● Problem to work on
What lines below mention the word "calculated"? Copy each one.

● Available data
According to rev-vdW-DF2, ordered GeS0.25Se0.625Te0.125 in Pm, no. 6 (+2% axial strain in the [100] direction) has a calculated direct band gap of 0.767 eV.
According to LDA, BrNNa2 in P-6m2, no. 187 has an atomic volume of 19 Å3/atom.
At the WC level, sodium manganese(III) oxide in P-1, no. 2 shows a net magnetization of 0.0 μ_B/atom.
At the HSE06 level, ordered Si0.5Ge0.5O2 in P2_1, no. 4 ((001)-plane biaxial strain: -1.5%) shows a calculated direct band gap of 6.234 eV.
At the PBE level, CaF6Pd in R-3, no. 148 ((0001)-plane biaxial strain: -3%) shows a calculated direct band gap of 2.244 eV.
According to PBE, LaLuO3 in P3m1 (+1.5% biaxial strain in the (0001) plane, other dimensions held) has a ΔE vs. the undeformed cell of 6.362 meV atom⁻¹ and an average in-plane normal stress (+ tensile, − compressive) of 4.789 GPa.
According to PET-OMAD-S (machine-learned potential), L12 Cu3Pd has an atomic volume of 12 Å3/atom. In the lab, it shows a volume of 12.56 Å³/atom (diffraction).
According to PET-OMat-S (machine-learned potential), Ge2NbSi2Ti3 in Pmmm, no. 47 (+0.75% axial strain in the [010] direction) has an atomic volume of 16 Å3/atom.
At the PBE level, chalcopyrite ZnSiAs2 in I-42d (-2% biaxial strain in the (100) plane) shows a CBM effective mass of 0.35 m₀.
According to PBEsol, Ag2Al5Mn3 in P4/mmm, no. 123 has an atomic volume of 14 Å3/atom.
According to PBE, alpha-chromium metal has an atomic volume of 12 Å3/atom. In experiments on Cr (Im-3m), the volume is 11.99 Å³/atom (diffraction).
At the PBEsol level, Be4CdSSe4 in Imm2, no. 44 shows an atomic volume of 18 Å3/atom.
According to AM05, nickel diphosphide in Pnnm, no. 58 (remark: doubtful: it includes the strain energy of another functional's geometry) has a heat of formation of -0.5 eV per atom. As measured, NiP2 (C2/c) has a formation enthalpy of -129.3 kJ/mol (298 K, relative to white phosphorus).
According to r2SCAN, TiTe in F-43m has a net magnetization of 1.0 μ_B/atom.
According to PBE, yttrium monoaluminate in R-3c, no. 167 ((0001)-plane biaxial strain: +1.5%) has a ΔE vs. the undeformed cell of 6.394 meV atom⁻¹ and an average in-plane normal stress (+ tensile, − compressive) of 6.762 GPa.
At the Stillinger-Weber (force field) level, cadmium(II) telluride (+0.8% axial strain in the [001] direction) shows a ΔE vs. the undeformed cell of 0.222 meV atom⁻¹ and a stress along the uniaxial loading direction (positive for tension) of 0.259 GPa.
According to PBE, ordered AlP0.75As0.25 in Cm, no. 8 ((001) plane strained biaxially by +3.6%, remaining dimensions unchanged) has a lowest zone-center optical phonon frequency (negative if imaginary) of 99.99 1/cm, a mean electronic dielectric constant ε∞ of 8.768 and a long-wavelength refractive index n∞ averaged over polarisation directions of 2.961.
According to PBE, ordered CdTe0.25S0.75 in P-43m, no. 215 (+1.6% axial strain in the [111] direction) has a CBM effective mass of 0.10 m₀.
At the PBE level, a sheet of BiSbSTe2 (+0.5% biaxial strain in its plane) shows a ΔE vs. the undeformed cell of 0.252 meV atom⁻¹ and an average in-plane stress (tensile positive) of 0.383 N/m.
According to r2SCAN, Hf4PtMg in C2/m has a heat of formation of -0.4 eV per atom.
According to PBEsol, Co3Fe2Pt3 in P-4m2, no. 115 (shear strain of +3% between the [001] and [100] directions) has a density of states within about 0.2 eV of the Fermi energy of 0.843 states/eV per atom, a spin polarisation in the vicinity of the Fermi level of -43.28 %, a max. atomic spin moment ms of 2.953 Bohr magnetons, a ΔE vs. the undeformed cell of 5.029 meV atom⁻¹ and a shear stress of 4.218 GPa.
At the r2SCAN level, ordered NiGe0.5Si0.5 in Pmc2_1, no. 26 (+3% axial strain in the [100] direction) shows a density of states within about 0.2 eV of the Fermi energy of 0.256 states/eV per atom, a ΔE vs. the undeformed cell of 3.563 meV atom⁻¹ and a stress along the uniaxial loading direction (positive for tension) of 3.121 GPa.
At the r2SCAN level, a freestanding sheet of InSbSeTe2 (both in-plane lattice constants changed by +6%) shows a calculated energy band gap of 0.5 eV.
At the r2SCAN level, AsGaIn2P2 in Imm2, no. 44 (remark: without LO-TO splitting) shows a highest Γ-point phonon frequency of 355 1/cm.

● Response to this exercise
According to rev-vdW-DF2, ordered GeS0.25Se0.625Te0.125 in Pm, no. 6 (+2% axial strain in the [100] direction) has a calculated direct band gap of 0.767 eV.
At the HSE06 level, ordered Si0.5Ge0.5O2 in P2_1, no. 4 ((001)-plane biaxial strain: -1.5%) shows a calculated direct band gap of 6.234 eV.
At the PBE level, CaF6Pd in R-3, no. 148 ((0001)-plane biaxial strain: -3%) shows a calculated direct band gap of 2.244 eV.
At the r2SCAN level, a freestanding sheet of InSbSeTe2 (both in-plane lattice constants changed by +6%) shows a calculated energy band gap of 0.5 eV.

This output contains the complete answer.